The good thing was that I stopped before entering into the intersection so didn’t get hit by a car. The bad thing was that as time went on it seemed that there wasn’t ever going to be a car, or anybody (including my brother) anywhere around. As my body weight held me on that spike, I tried to shinny up the pole, but the more I wiggled around the more I bled, and that made everything slippery. My bare legs were sliding from my blood on the wooden telephone pole. There simply wasn’t any way of lifting myself up or off. I couldn’t get unstuck for the life of me, and I hung there for such a long time that I realized I may just hang there and die. Than I remembered that Jesus had died in a very similar way.

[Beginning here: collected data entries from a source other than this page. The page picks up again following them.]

DFT results

Ho3SnTe2 (holmium tin telluride) [C2/m, no. 12] by r²SCAN → smallest principal value of ħω_p 3.77 eV, median-to-maximum ratio of the plasma frequencies along the three principal axes 1, solar absorption efficiency of a flat surface 60 %, visible light transmittance of a film 10 nm thick 39 %, plasmonic figure of merit −ε′/ε″ at 633 nm 0.00, reflectivity at 633 nm 37 %
3R-NbS2 [R3m, no. 160], wavelength: 633, thickness: 10 by r²SCAN → smallest principal value of ħω_p 0.55 eV, median-to-maximum ratio of the plasma frequencies along the three principal axes 1, photon-energy span of the optically clear window above the lowest-lying plasmon mode 0.42 eV, reflectivity at 633 nm 25 %, plasmonic figure of merit −ε′/ε″ at 633 nm 0.00, L* value 59
YZr2N3 (yttrium zirconium nitride) [I4/mmm, no. 139] by r²SCAN → smallest principal value of ħω_p 5.33 eV, median-to-maximum ratio of the plasma frequencies along the three principal axes 1, solar absorption efficiency of a flat surface 26 %, visible light transmittance of a film 10 nm thick 83 %, plasmonic figure of merit −ε′/ε″ at 633 nm 4.24, reflectivity at 633 nm 87 %
Sc4O [Cmce], wavelength: 633, thickness: 10 by PBEsol → smallest principal value of ħω_p 1.78 eV, median-to-maximum ratio of the plasma frequencies along the three principal axes 0.55, reflectivity at 633 nm 53 %, plasmonic figure of merit −ε′/ε″ at 633 nm 0.16, L* value 75, CIELAB red–green component 4
Sr2NbO4 (strontium niobium oxide) [I4/mmm, no. 139] by r²SCAN+rVV10 → smallest principal value of ħω_p 0.29 eV, median-to-maximum ratio of the plasma frequencies along the three principal axes 1, solar absorption efficiency of a flat surface 66 %, visible light transmittance of a film 10 nm thick 92 %, plasmonic figure of merit −ε′/ε″ at 633 nm 0.00, reflectivity at 633 nm 5 %
SrNbO3 (strontium niobium oxide) [Pnma, no. 62] by r²SCAN+rVV10 → smallest principal value of ħω_p 4.65 eV, median-to-maximum ratio of the plasma frequencies along the three principal axes 0.99, solar absorption efficiency of a flat surface 36 %, visible light transmittance of a film 10 nm thick 97 %, plasmonic figure of merit −ε′/ε″ at 633 nm 3.61, reflectivity at 633 nm 76 %
Ca2YSe3 [P-3m1] by r²SCAN+rVV10 → smallest principal value of ħω_p 1.59 eV, median-to-maximum ratio of the plasma frequencies along the three principal axes 1, solar absorption efficiency of a flat surface 63 %, visible light transmittance of a film 10 nm thick 93 %, plasmonic figure of merit −ε′/ε″ at 633 nm 0.00, reflectivity at 633 nm 7 %
Ti3Si (titanium silicide) [P4_2/n, no. 86], wavelength: 555, thickness: 10 by PBEsol → smallest principal value of ħω_p 1.20 eV, median-to-maximum ratio of the plasma frequencies along the three principal axes 0.63, reflectivity at 555 nm 51 %, plasmonic figure of merit −ε′/ε″ at 555 nm 0.00, L* value 77, CIELAB red–green component 1
Li-Ni-In compound Li2NiIn [F-43m, no. 216] by r²SCAN → smallest principal value of ħω_p 6.62 eV, median-to-maximum ratio of the plasma frequencies along the three principal axes 1, solar absorption efficiency of a flat surface 28 %, visible light transmittance of a film 10 nm thick 36 %, plasmonic figure of merit −ε′/ε″ at 532 nm 0.49, reflectivity at 532 nm 57 %
Li-Pd-Sn compound LiPdSn [P4/nmm, no. 129], wavelength: 633, thickness: 10 by r²SCAN+rVV10 → smallest principal value of ħω_p 3.27 eV, median-to-maximum ratio of the plasma frequencies along the three principal axes 1, reflectivity at 633 nm 71 %, plasmonic figure of merit −ε′/ε″ at 633 nm 0.82, L* value 86, CIELAB red–green component -2
In4As3Te [I-42m, no. 121] by r²SCAN+rVV10 → smallest principal value of ħω_p 3.36 eV, median-to-maximum ratio of the plasma frequencies along the three principal axes 1, solar absorption efficiency of a flat surface 64 %, plasmonic figure of merit −ε′/ε″ at 250 nm 0.42
V-Sn compound V3Sn [Cmcm, no. 63], wavelength: 555, thickness: 200 by PBEsol → smallest principal value of ħω_p 2.01 eV, median-to-maximum ratio of the plasma frequencies along the three principal axes 0.72, reflectivity at 555 nm 55 %, plasmonic figure of merit −ε′/ε″ at 555 nm 0.00, L* value 79, CIELAB red–green component 1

The more wiggling around I did trying to get loose, the more I bled. The more I bled, the more tired I became. The more I cried out for someone to help me, the more I realized there simply wasn’t anybody around who was going to help. And, no cars drove by our neighborhood’s only entrance while I kept trying to gather up enough strength to get myself loose again, and again. I could see where my blood dripped down that new wooden pole in thick bright red clumps, and it joined in with the line of blood headed toward the ground below my feet.

Soon, I didn’t have the strength to even yell for help anymore, and was so weak that I just wanted to sleep, but I opened my eyes, and saw a vision. Just a few feet away, and a little bit higher above me was a nun dressed in a slow waving bright bluish robe. I saw her from her side, and she was holding something in her hands while praying. (Not being Catholic, would a three year old have any idea what a rosary even was?) The silhouette of her face looked formed by a gel-like line, and inside that line was white-like florescent light, so I couldn’t distinguish the face. Then, I had an exuberant feeling of suddenly completely knowing that I didn’t have to be afraid anymore at all. 

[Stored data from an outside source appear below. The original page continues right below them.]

{"compound": "cubic Si", "space_group": "No. 227", "system": "cleavage fracture on a (100) plane decorated with In_Si substitutional defects, In areal density 1.69 nm⁻², i.e. 1 per 4 in-plane primitive cells, uncharged cell, interlayer spacing 1.36 Å at the cut", "method": "PBEsol on rescaled r2SCAN geometries", "remark": "not checked against measurements; may be of another magnetic state", "relaxed ΔW_sep per In atom (bulk-to-surface E_seg, negative if embrittling) [eV]": -1.26, "relative change in relaxed W_sep vs. the pure crystal [%]": -12.8, "relaxed work of separation W_sep (both surfaces combined) [J m⁻²]": 2.33}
Ag4CuMg3 (C222, no. 21); EAM (force field) (remark: doubtful: it relaxed to a cell whose proportions differ from the given one's by over 8%); shear sound speed (polycrystalline): 1.749 km/s; θ_D from elastic constants: 223.6 K
BN (Cmc21), under +1% of biaxial strain in the (11-20) plane; PBEsol; calculated largest E_g near the Fermi energy: 4.919 eV; calculated gap between the highest occupied and lowest unoccupied levels: 4.919 eV [lab value: unstrained BN (phase not stated): band gap = 6.4 eV (300 K, indirect)]
NiMnSeTe (11-20) (P3m1, no. 156), 5.8 Å slab; PBE; average nearest-neighbor distance: 2.435 Å; z_max − z_min of the slab's atomic positions: 5.021 Å; separation of the closest pair of atoms: 2.343 Å
LaCo2Ge2 (I4/mmm), (100) surface, 6.0 Å film; PBEsol; work function: 3.9 eV
B1 hafnium nitride (001), 4.5 Å slab; LDA; work function: 3.3 eV [lab value: HfN (Fm-3m): work function = 3.7 eV]
B3 zinc oxide, aluminum-on-zinc substitution, 1 in every 16 substituted; PBEsol; calculated largest E_g near the Fermi energy: 0.644 eV; calculated gap between the highest occupied and lowest unoccupied levels: 0.000 eV [lab value: undoped ZnO (zinc blende, F-43m): band gap = 3.27 eV]
K2ClBr (R-3m, no. 166), neutral bromine vacancy, 28-atom host supercell; PBEsol; total spin magnetic moment of the cell: 1.003 Bohr magnetons; largest atomic spin magnetic moment: 0.009 Bohr magnetons
FeS (iron(II) sulfide) (P4/nmm, no. 129); rev-vdW-DF2; electronic DOS in a window of about ±0.4 eV centered on the Fermi energy: 0.598 states/eV per atom
TlGaSe2 (P-6m2), neutral Tl-on-Ga antisite, 32-atom cell, from the pure elements; PET-OMAD-S+D3(BJ) (machine-learned potential); E_form: 0.7 eV
Pd (Fm-3m), (111) surface, 13.7 Å film; MS2 (remark: doubtful: it includes the strain energy of another functional's geometry); surface energy: 1.7 J m⁻² [lab value: Pd (fcc, Fm-3m): mean surface energy = 2.1 J/m²]
PdNi (C2/m); EAM (force field); lowest optical-branch frequency at the BZ center (negative for an imaginary mode): 85.80 cm⁻¹
CoAgLaGe2 (I-4m2, no. 119); PBEsol; volume: 18 Å³ per atom
Al4Ni3 (001) (C2/m, no. 12), 9.1 Å slab; LDA (remark: doubtful: it includes the strain energy of another functional's geometry); surface energy: 1.9 J m⁻²
SnZnMg3SiO8 (R3m, no. 160); PBEsol; shear sound speed (polycrystalline): 3.888 km/s; θ_D from elastic constants: 591.4 K
PbCdSSe (R3m), In substituting for Pb, 1 in 7; r2SCAN (remark: doubtful); substitutional energy: 0.7 eV
wurtzite aluminum phosphide (P63mc, no. 186); LDA; E_f: -0.6 eV per atom [lab value: AlP (F-43m): formation enthalpy = -166.5 kJ/mol (single crystal, 298 K)]
InGaAlAs3 (Imm2), (100) surface, 8.2 Å film; r2SCAN (remark: doubtful: it includes the strain energy of another functional's geometry); surface energy: 0.7 J m⁻²
Au3Be4Cd (R3, no. 146), zinc-on-beryllium substitution (13-fold site), 6.25% Zn doping; PBE+D3(BJ); electronic DOS in a window of about ±0.4 eV centered on the Fermi energy: 0.192 states/eV per atom
In4Ga4As4BiSb3 (R3m); PET-OMat-S (machine-learned potential); bulk modulus B_0: 44 GPa
SnGeTe2 (110) (P4/mmm, no. 123), 9.1 Å slab; PBEsol; surface energy: 0.3 J m⁻²
CdAg2Li (110) (Fm-3m, no. 225), 4.6 Å slab; PBE; work function: 3.8 eV
alumotantite (aluminum tantalate); PBE; calculated E_gap: 3.3 eV
Rh2YSi2 (I4/mmm, no. 139), platinum-on-rhodium substitution, 1 in every 10 substituted; MACE-MPA-0 (machine-learned potential); substitutional energy: 0.2 eV
BIBO (bismuth triborate), tin-on-boron substitution (3-fold site), 1 in every 12 substituted; SevenNet-0 (machine-learned potential); substitutional energy: 3.9 eV
ZrHfCo4Si4 (010) (C2/m, no. 12), 5.5 Å slab; PBEsol; electronic DOS in a window of about ±0.2 eV centered on the Fermi energy: 1.015 states/eV per atom
LiYSi (P-62m, no. 189); optB88-vdW (remark: doubtful); electronic DOS in a window of about ±0.2 eV centered on the Fermi energy: 0.088 states/eV per atom
Pt2Mo-type Ni2V (Immm, no. 71); PBEsol; E_f: -0.3 eV per atom
HfZrO4 (HZO) (Pmmn, no. 59), (010)-oriented surface, 3.6 Å slab; MACE-MPA-0 (machine-learned potential); surface energy: 0.8 J m⁻²
ZnMg2O3 (P-3m1, no. 164); HSE06; calculated E_gap: 4.9 eV
HfW3Al2C2 (P3m1); LDA; lattice constant a: 3.040 Å; cell length c: 13.52 Å
AgLiF4 (001) (P21/c, no. 14), 8.1 Å slab; rev-vdW-DF2; conduction band minimum below the vacuum level: 8.2 eV
Al12AgCuAu2La4 (I4mm, no. 107); PBEsol; volume: 20 Å³ per atom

Maybe, because I was teetering on the brink of death (which I later learned can be the time that people see these sorts of things) I was able to see her. Maybe the reason that I saw that nun praying was because she was actually trying to get me to look up again to see if she was still there? Maybe if I didn’t keep trying to see her by lifting my head up, I might have fallen asleep and died! Despite seeing this, I couldn’t help that I was falling asleep. Finally, I only had the strength to lift my head up one more time just because I wanted to see if she was still there. It was during my last effort to see if she was still there that I also saw that there were others (not nuns) who had come down from much higher above. That made me stay awake a little bit longer because I was trying to see what else was suddenly going on. What I then saw were lines forming a group of other robed figures, but they were all bright white. 

One of them briefly went over close to the nun, and then went back to convene with the rest of the group who were higher up where it was too much of a strain for me to see around the telephone pole. They were having some kind of discussion among themselves which I think I wasn’t supposed to know about. Then, they all disappeared when I heard a sound.